As far as chops vs. musicality, playing musically is very important. Let's face it, what good is learning to play the drums at all if you're not going to be a musical drummer? However, learning to play musically is not a part of the WFD contests and shouldn't be. This is something that drummers must learn on their own. The WFD is concerned with just one aspect of drumming and that is building chops, and chops are a critically important addition to any drummer's bag of tricks as they play a key role in creativity.
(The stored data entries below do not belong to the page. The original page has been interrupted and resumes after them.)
## Pb4ZnS4Se (space group R3m)
r2SCAN+rVV10 results
hole effective mass mh* harmonically averaged over directions: 0.720 m₀

## VZr2CN2 (space group Imm2, orthorhombic)
TM results
mean atomic volume: 11.2 Å^3/atom

## Ba2CaO3 (space group C2/c, monoclinic), +2.4% [001]/[010] shear strain
DFT-PBEsol results
εs: 23.8

## Ca4Po3S (space group Pm-3m, cubic)
DFT-PBEsol results
C44: 18.24 GPa
Poisson's ratio (Voigt–Reuss–Hill average): 0.242
longitudinal sound speed in the polycrystalline material: 3.637 km s⁻¹
transverse sound velocity vt of the polycrystalline aggregate: 2.123 km s⁻¹
elastic Debye temperature θD: 223.0 K

## FrZnI3 (space group P63/mmc, hexagonal)
DFT-PBEsol results
electron band mass: 0.55 m₀

## YAsV2O8 (space group I-4m2, tetragonal)
DFT (LDA) results
mean atomic volume: 12.2 Å^3/atom

## TaCuSi2 (space group P4/nmm, tetragonal)
DFT (r2SCAN) results
crystal density: 8.999 g/cc
average nearest-neighbour interatomic distance: 2.491 angstrom
unit-cell parameter a: 3.571 angstrom
c-axis lattice parameter: 8.700 angstrom
average Ta-site bond length (12 nearest neighbors): 2.760 angstrom

## HfMoSi2C4 (space group P3m1, trigonal), biaxially strained by -1% in the (0001) plane
hybrid DFT (HSE06) results
remark: doubtful: the average over energy may be far from the value at the Fermi level itself, and can even change the other way
mean density of states in a window of roughly ±0.2 eV centred on EF: 0.295 states/eV per atom

## BaCo2SbAs (space group I4mm, tetragonal)
PBEsol+DMFT results
largest local d moment surviving at long times in the paramagnet: 0.261 μ_B
instantaneous d-shell moment (maximum over sites): 1.439 μ_B
mass enhancement factor: 1.394

## Hf5S2Se6Te2 (space group P3m1)
rVV10 results
lowest Γ-point phonon frequency excluding acoustic modes (imaginary reported as negative): 11.95 cm⁻¹

## Zn3BiI3 (space group Pm), on the lattice of Zn3SbI3
DFT (LDA) results
calculated energy gap: 0.18 eV

## In4GaNSb4 (space group R3m, rhombohedral)
DFT-PBEsol results
heat of formation: 0.14 eV atom⁻¹

## La2W4SiGe3C2 (space group I4mm), +1.6% uniaxial strain along [110], other dimensions held
hybrid DFT (HSE06) results
mean density of states in a window of roughly ±0.4 eV centred on EF: 0.301 states/eV per atom
E_strain: 5.591 meV/atom
σ_uniaxial (tensile > 0): 6.534 GPa

## Cd2Pb2SeTe3 (space group P3m1, trigonal)
DFT (r2SCAN) results
heat of formation: -0.46 eV atom⁻¹

## HfZrCSb (space group P63mc, hexagonal)
DFT (r2SCAN) results
mean atomic volume: 17.7 Å^3/atom

## ScInSb2S6 (space group R3m), -1.5% biaxial strain in the (0001) plane
r2SCAN+rVV10 results
remark: without LO-TO splitting
highest Γ-point phonon frequency: 352 cm⁻¹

Calculated properties

transition-state theory on optB88-vdW//r2SCAN+rVV10 predicts that H2 adsorbed on a full inhibitor layer of CF3COOH (bound by CF3COOH + OH* → C2O2F3* + H2O; 3.6 per nm²) on a-Al2O3 slab with 7.2 surface OH per nm² (1.11 nm² supercell) (remark: r2SCAN+rVV10 missed its lab check on layers' densities and losses; one patch of a glass that a learned potential made; the slab has a lower form) has a log10 of the rate constant of molecular desorption in s⁻¹ (150 °C) of 12.9.
transition-state theory on optB88-vdW//r2SCAN+rVV10 gives tricarbonyl(trimethylenemethane)ruthenium adsorbed on a full inhibitor layer of (dimethylamino)trimethylsilane (bound by SiMe3(NMe2) + H* → SiC3H9* + C2H7N; 3.0 per nm²) on hydroxylated monoclinic ZrO2 (-111) surface with a bridging OH density of 4.5 nm⁻² (1.33 nm² supercell) (remark: not checked against measurements; with estimated vibrations) a log10 of the rate constant of molecular desorption in s⁻¹ (150 °C) of 11.9 and a log10 of the rate constant of molecular desorption in s⁻¹ (250 °C) of 13.0.
transition-state theory on r2SCAN+rVV10 predicts that (2,4-dimethylpentadienyl)(ethylcyclopentadienyl)ruthenium adsorbed on a full inhibitor layer of acetic acid (bound by AcOH + OH* → C2H3O2* + H2O; 0.7 per nm²) on methylated amorphous SiO2 (a model of SiOCH), with 2.8 Si-CH3 and 1.4 OH per nm² (1.45 nm² cell) (remark: not checked against measurements; one patch of a glass that a learned potential made; the slab may have a lower form; with estimated vibrations) has a log10 of the rate constant of molecular desorption in s⁻¹ (150 °C) of 12.2.
transition-state theory on optB88-vdW//r2SCAN+rVV10 gives tetrakis(dimethylamido)hafnium adsorbed on a full inhibitor layer of ethanethiol (bound by EtSH → C2H5S* + ½ H2; 6.3 per nm²) on clean Ru(0001) surface (1.57 nm² supercell) (remark: not checked against measurements; with estimated vibrations) a log10 of the rate constant of molecular desorption in s⁻¹ (150 °C) of 11.1 and a log10 of the rate constant of molecular desorption in s⁻¹ (250 °C) of 12.7.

What good is inventing some really cool groove or fill during a performance if you don't have the chops to execute it cleanly and accurately?

gretschdrmr

Member since 4-1-03

18 posts 12-05-03, 02:13 PM (EST)

 

16. "RE: For that matter...who are..."

In response to message #15

 

>Ya, I have. He is good. This article could help explain why...

Ever since the first World's Fastest Drummer contest was held, drummers have been for and against it. The drummers who are against the Drumometer and the WFD contests cite that drumming is not a sport and chops are not as important as musicality. They're also upset because they feel that practicing long hours to build chops is a waste of time that could be better spent on learning to play musically. I personally disagree. Drumming is a very physical activity that could qualify as a sport and the WFD contests simply provide a place for drummers to get together and test themselves against each other in friendly competition and in a fun environment. Because of the information that is circulated during these contests, many of the contestants find that they learn a lot more about the proper practice of drum technique. Things they can take home with them that will help them for the rest of their drumming lives. I see this as a very positive thing for the education of our future up-and-coming drummers as well as seasoned players who may never have really spent much time developing their chops properly.

As far as chops vs. musicality, playing musically is very important. Let's face it, what good is learning to play the drums at all if you're not going to be a musical drummer? However, learning to play musically is not a part of the WFD contests and shouldn't be. This is something that drummers must learn on their own. The WFD is concerned with just one aspect of drumming and that is building chops, and chops are a critically important addition to any drummer's bag of tricks as they play a key role in creativity. What good is inventing some really cool groove or fill during a performance if you don't have the chops to execute it cleanly and accurately?

Well said. I think both are important. Drummers must have both. I know I have found myself many a night near the end of a three hour gig wishing I had more chops.

Results! Why, man, I have gotten a lot of results. I know several thousand things that won't work.

-Thomas A. Edison

ZoLo

Member since 8-5-03

21 posts 12-05-03, 07:50 PM (EST)

 

17. "RE: For that matter...who are..."

In response to message #16

 

>Well said. I think both are important. Drummers must have

>both. I know I have found myself many a night near the end

>of a three hour gig wishing I had more chops.

True, the article makes good points. I just wondered if he was being voted one of the best in the area because he could wail on a practice pad. What band does the guy play with?